Thanks for Knowing Me

(thinking about Psalm 139:1-6, 13-18)

Since we canceled church due to the weather last week, and I really wanted to include the liturgy of remembering our baptisms, we'll be baptizing Jesus tomorrow. I did a little re-write on the sermon I posted here last week, but I'll preach it mostly as you saw it.

But I want to get back into a discipline of writing about all the lectionary texts each week, and I didn't want a snow day to become a snow week. I guess this was good thinking, except that this week's texts smacked me down repeatedly, full of things I need to consider or reconsider, right now.

Psalm 139 brings God almost uncomfortably close, which sounds like an odd thing to say, but perhaps I feel that way because my nightclub act, as my old friend K used to say about whatever a person couldn't stop presenting to the world, consists largely of stories about feeling disconnected, abandoned or unknown as I really am.

Psalm 139 laughs in the face of that attitude.

139:1 O LORD, you have searched me and known me.

139:2 You know when I sit down and when I rise up; you discern my thoughts from far

139:3 You search out my path and my lying down, and are acquainted with all my ways.

139:4 Even before a word is on my tongue, O LORD, you know it completely.

139:5 You hem me in, behind and before, and lay your hand upon me.

139:6 Such knowledge is too wonderful for me; it is so high that I cannot attain it.

Such knowledge is too awe-ful for me!
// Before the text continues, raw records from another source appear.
Simulation summary

formula & symmetry & case & functional & E$_{vac}$ − E$_{VBM}$ [eV] \\
\hline
KICl2 & P63/mmc & (11-20) surface, 5.0 Å film & HSE & 7.0 \\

Simulation summary

Ba2MnInS5 (#36) by r²SCAN+rVV10 => bulk modulus 46 GPa
Ca4LaSe5 (I4/mmm) by r²SCAN+rVV10 => bulk modulus 58 GPa
LaAu2In (#194) by r2SCAN meta-GGA => bulk modulus 87 GPa
BaCa2S3 (#164) by r²SCAN+rVV10 => bulk modulus 56 GPa
ZnInVF6 (C2) by r²SCAN+U => bulk modulus 38 GPa
BaAgF4 (#63) by r2SCAN meta-GGA => bulk modulus 38 GPa
CrPS (#198) by r2SCAN meta-GGA => bulk modulus 107 GPa
La4Pd3Au5 (Pm) by r2SCAN meta-GGA => bulk modulus 84 GPa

Simulation summary

Within LAK on r²SCAN geometries, an O atom (bonded to 2 In, 1 Ga and 1 Zn; 3.73 Å from the defect) at interstitial H (charge -1; as a hydroxyl; nearest metals In at 2.5 Å, Ga at 2.6 Å, In at 2.8 Å, In at 2.8 Å and Zn at 2.9 Å) in InGaZnO4 in a low-density amorphous state at 5.53 g/cm³ (remark: such values missed their lab check; a learned potential made the glass; it may ionize in a larger cell; metals trap two of the electrons, and in HSE06 such forms are almost never as stable as charge +1) is found to have a quadrupole coupling C_Q of ¹⁷O of 4.59 MHz.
## orthorhombic WAlO4 (space group Cmmm)
DFT (PBEsol) results
DOS within ~0.2 eV of EF: 0.206 states/eV per atom

## cubic ScAgZnAl (space group F-43m), (110) face, 9.1 Å thick film
DFT (PBEsol) results
vacuum work function: 4.2 eV

## triclinic La6BiAs3Te2 (space group P-1), neutral antisite Te on the As sublattice (site 2 of 2), relative to the pure elements, supercell of 36 atoms
r2SCAN meta-GGA results
energy of formation: 0.2 eV

## tetragonal Tl2NiBr4 (space group P4/mmm)
HSE06 hybrid DFT results
atomic volume: 36 Å3/atom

Compound  Space group  System  Functional  Remark  Net spin moment of the cell [μB]  Largest spin moment on one atom [μB]
strontium hafnium zirconium oxide Sr2HfZrO6  I4/m, tetragonal  substitutional N impurity at the O site (N_O) (6-fold site), 1 out of 24  PBEsol  -  1  0.509
alpha-silicon nitride  -  substitutional Al impurity at the Si site (Al_Si) (site 2 of 2), 1 out of 12  PBE  doubtful  0.487  0.060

First-principles data

formula  symmetry  case  experiment  functional  remark  result
Hf2Zr2WC5  R-3m  +0.5% biaxial strain in the (0001) plane  -  PBEsol  -  volume per atom 12.0 Å^3/atom
Ti2ScBiO6  No. 146  -  -  SevenNet-0 (machine-learned potential)  doubtful: it relaxed to a cell whose proportions differ from the given one's by over 8%  VRH shear modulus G 45.32 GPa; aggregate Young's modulus Y (VRH) 122.6 GPa; elastic stiffness constant C11 215.9 GPa; elastic stiffness constant C12 125.4 GPa; elastic stiffness constant C13 102.5 GPa; elastic stiffness constant C33 168.4 GPa
VSn2S6  No. 164  under an applied pressure of 3 GPa  -  LDA  -  spin polarization near the Fermi level 74.07 %; largest local spin magnetic moment μ_spin 1.013 μ_B
LuYAl2O6  No. 225  -  -  PBEsol  -  cell length a 7.323 angstrom; crystallographic density Dx 7.000 g cm⁻³; mean distance to the closest neighbouring atom 1.982 angstrom; smallest first-neighbour distance of lutetium 2.589 angstrom; distance from lutetium to the furthest atom in its first coordination sphere 2.589 angstrom
FeSi  No. 225  -  FeSi (cubic B20, P213): band gap 0.07 eV (single crystal, infrared reflectivity)  LAK  not the ground state  computed VBM–CBM gap 0.00 eV
Ge-I  -  -  -  LAK  -  computed VBM–CBM gap 0.18 eV
SnSiNSb  No. 156  under an applied pressure of 4 GPa  -  rev-vdW-DF2  -  volume per atom 22.5 Å^3/atom
Mo  Im-3m  -  volume 15.58 Å³/atom (diffraction)  PBE  -  volume per atom 15.7 Å^3/atom
rock-salt ZrN  Fm-3m  +3% biaxial strain in the (001) plane  unstrained ZrN (Fm-3m): volume 11.99 Å³/atom (diffraction)  PBE  -  volume per atom 12.7 Å^3/atom
ordered ZnS0.5Se0.5  No. 160  -  -  PBEsol  -  CBM effective mass 0.13 m0
ZnMn2Se4  Fd-3m  +1.5% uniaxial strain along [001]  -  PBEsol  -  crystallographic density Dx 5.688 g cm⁻³; mean distance to the closest neighbouring atom 2.456 angstrom; smallest first-neighbour distance of manganese 2.519 angstrom; distance from manganese to the furthest atom in its first coordination sphere 2.541 angstrom; average strain perpendicular to the loading direction -0.574 %
zinc-blende ZnSe  -  biaxial ε∥ = -4.5%, (001) plane  unstrained ZnSe (zinc blende, F-43m): highest zone-centre phonon 205 cm⁻¹ (powder, 300 K, Raman scattering)  PBE  without LO-TO splitting  ω_max(Γ) 213 1/cm
Zr4CN2  No. 139  -  -  SevenNet-0 (machine-learned potential)  -  formation enthalpy -1.28 eV per atom
HfZrTe2Se2  -  sheet  -  PBE  -  cell length a 3.870 angstrom; lattice constant b 6.672 angstrom; mean distance to the closest neighbouring atom 2.750 angstrom; thickness t measured between outermost atomic centres 3.392 angstrom; smallest first-neighbour distance of tellurium 2.912 angstrom; distance from tellurium to the furthest atom in its first coordination sphere 2.932 angstrom
In4B3P7  No. 160  -  -  PET-MAD-S 1.6 (machine-learned potential)  -  elastic stiffness constant C44 36.74 GPa; Poisson's ratio (Hill) 0.294; Vickers hardness HV from an empirical formula 6.096 GPa; longitudinal sound velocity vl (polycrystalline) 5.642 km/s; polycrystalline shear wave velocity 3.045 km/s; θD from elastic constants 377.2 K
BiAlSe3  No. 167  lattice parameters set to YAlSe3 values  -  PBE  doubtful  density of states within about 0.2 eV of the Fermi energy 0.099 states/eV per atom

First-principles data

Calculations on SrPbIn$_{2}$Al$_{2}$Te$_{8}$ in No. 89 with r²SCAN yield an elastic Debye temperature θ$_{D}$ of 164.9 K.
With r²SCAN, we obtain for NbPd$_{2}$Au in No. 166 (cell parameters taken from VPd$_{2}$Au) an elastic Debye temperature θ$_{D}$ of 286.6 K.
Calculations on MoO4P in Cmcm, #63 (at 15 GPa) with r²SCAN (remark: not the ground state) yield an elastic Debye temperature θ$_{D}$ of 575.5 K.
With GGA-PBEsol, we obtain for Ni2FeCo in I-4m2 an elastic Debye temperature θ$_{D}$ of 529.4 K.
With PET-OMAD-S (machine-learned potential), we obtain for WN in No. 186 an elastic Debye temperature θ$_{D}$ of 415.0 K.
Calculations on ordered LaAgAl$_{0.5}$In$_{0.5}$Ga$_{2}$ in No. 25 with GGA-PBEsol yield an elastic Debye temperature θ$_{D}$ of 281.0 K.
Calculations on CaPtPd$_{2}$ in No. 123 with GGA-PBEsol yield an elastic Debye temperature θ$_{D}$ of 279.5 K.
Calculations on Zr$_{2}$TiGe$_{6}$ in No. 21 with r²SCAN yield an elastic Debye temperature θ$_{D}$ of 457.1 K.
Calculations on Ru$_{2}$Ta$_{2}$C$_{3}$ in No. 12 with GGA-PBEsol yield an elastic Debye temperature θ$_{D}$ of 467.6 K.
Calculations on TaCuGa$_{2}$ in No. 123 with r²SCAN yield an elastic Debye temperature θ$_{D}$ of 375.3 K.
Calculations on MgLuCu$_{2}$ in No. 63 with MACE-MPA-0 (machine-learned potential) yield an elastic Debye temperature θ$_{D}$ of 231.8 K.
Calculations on LaCsSe$_{2}$ in No. 166 with r²SCAN yield an elastic Debye temperature θ$_{D}$ of 196.3 K.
First-principles data

1. Sc3AlO (#221): MACE-MPA-0 (machine-learned potential) (remark: without LO-TO splitting) highest Γ-point phonon frequency 426 cm⁻¹
2. Zr4MoC4 (#87): DFT-PBEsol bulk modulus K 212 GPa
3. TaO (#119), in the VO lattice: HISS calculated energy band gap 0.00 eV
4. Ru2NiAl (#225), +1% biaxial strain parallel to (001): optPBE-vdW average volume per atom 13.2 Å^3/atom
5. NbV3CN3 (P3m1): PET-OMat-S (machine-learned potential) bulk modulus K 309 GPa
6. ZnMn2CrO6 (R3): CHGNet 0.3.0 (machine-learned potential) lowest zone-center optical phonon frequency (negative if imaginary) -134.0 cm⁻¹
7. Mg2Hg3S4Se (#44): DFT-HSE06 average volume per atom 25.3 Å^3/atom
8. Ba2Au4Zn3Ga (#115), +4.5% biaxial strain parallel to (001): DFT-r2SCAN D(E) averaged from about 0.2 eV below to about 0.2 eV above E_F 0.347 states/eV per atom, mean in-plane stress (negative in compression) 3.129 GPa
9. Cu2CoGaSe4 (#42), uud state: DFT-PBEsol magnetic moment per atom 0.10 μ_B/atom
10. GeSi7 (#115): DFT-PBEsol VRH shear modulus G 60.55 GPa, E_VRH 148.6 GPa, elastic modulus C11 179.3 GPa, elastic modulus C12 33.07 GPa, elastic modulus C13 60.03 GPa
11. YSnGe (P63/mmc): DFT-PBEsol average volume per atom 24.0 Å^3/atom
12. BaSrZr2O6 (Imm2), -2% uniaxial strain along [100]: DFT-r2SCAN effective mass of electrons 0.66 m₀
13. SnCd4Se4Te (#160): DFT (LDA) (remark: doubtful: it includes the strain energy of another functional's geometry) ΔE_f -0.43 eV per atom
14. Sc3Mn2IrSnGe2 (Amm2): DFT-r2SCAN D(E) averaged from about 0.2 eV below to about 0.2 eV above E_F 0.408 states/eV per atom, spin polarization near E_F -6.27 %, maximum atom-resolved spin moment 3.483 μB
15. Gd2Rh3Al (R-3m): DFT-r2SCAN calculated energy band gap 0.00 eV
16. ZnHg2SSe2 (#156), at 3 gigapascals: CHGNet 0.3.0 (machine-learned potential) average volume per atom 22.5 Å^3/atom
17. Sn3GeN2 (#194): DFT-HSE06 D(E) averaged from about 0.4 eV below to about 0.4 eV above E_F 0.298 states/eV per atom
18. Ru7Pt (P4/mmm): DFT-PBEsol reflectance (589 nm) 75.28 %, 193 nm refractive index 0.767
19. CaPb2S3 (#139): DFT-r2SCAN ΔE_f -1.26 eV per atom
20. FeCuGa2 (#123): PBEsol+DMFT largest long-lived d-shell local moment in the paramagnetic state 1.052 μB, largest instantaneous d-shell magnetic moment 1.916 μB, quasiparticle mass enhancement factor m*/m_b 2.676
21. C4H12CdI2N4O4 (#43): rVV10 average volume per atom 12.7 Å^3/atom
22. NaAuH2S2 (#6): DFT-PBEsol effective mass of electrons 0.23 m₀
23. MnCo3Pd (Imm2), -1.2% biaxial strain in the (010) plane: DFT-PBEsol (remark: doubtful) magnetic moment per atom 0.52 μ_B/atom
24. ZrNi2Cu3 (#191): vdW-DF2 ΔE_f -0.18 eV per atom
25. SrIn2O4 (R-3m): DFT-r2SCAN (remark: doubtful: it includes the strain energy of another functional's geometry) ΔE_f -2.13 eV per atom
26. Ni5Ge (C2/m), +2% biaxial strain in the (100) plane: DFT-r2SCAN calculated energy band gap 0.00 eV
27. NbRhNi2 (P4/mmm): DFT-HSE06 calculated energy band gap 0.00 eV
28. ScSiSe3 (#162): DFT (LDA) VRH shear modulus G 20.26 GPa, E_VRH 50.41 GPa, elastic modulus C11 108.0 GPa, elastic modulus C12 25.68 GPa, elastic modulus C13 10.62 GPa
29. CaHfO3 (#148): DFT-PBEsol average volume per atom 13.3 Å^3/atom
30. CrFe5Zn2 (#139): DFT-PBEsol (remark: doubtful) magnetic moment per atom 0.65 μ_B/atom
31. MgAgZn2Se4 (Ama2): DFT-r2SCAN bulk modulus K 57 GPa
32. Cu4Sb4Se3STe4 (#6), -3% biaxial strain in (001), no Poisson relaxation: r2SCANh calculated energy band gap 0.99 eV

It is so overwhelming I cannot process it. Do I really want to be known that well?

Last night Pure Luck and I watched the newest episode of Battlestar Galactica, and I hope I'm not giving too much away by saying it was incredibly sad, so sad that when it ended I could not adjust my mood away from it, and everything else that crossed my mind for the next hour wore the shadow of that sadness.

(Let me say that Pure Luck rocks at dealing with a sad wife.)

At such times, I feel that longing to be known and appreciated as I am, that sense of being an alien in this world, that worry that nothing will ever come quite right again, that existential angst that asks whether my flawed life can possibly matter much at all.

I think this Psalm says "yes." It doesn't say:

God, you know me for I am wonderful!

The person in question is assigned no value beyond that of being alive. I find this challenging, because I am so accustomed to insisting on justifying myself by merit, a standard I would not apply to others but happily, ridiculously hold against myself, far too often.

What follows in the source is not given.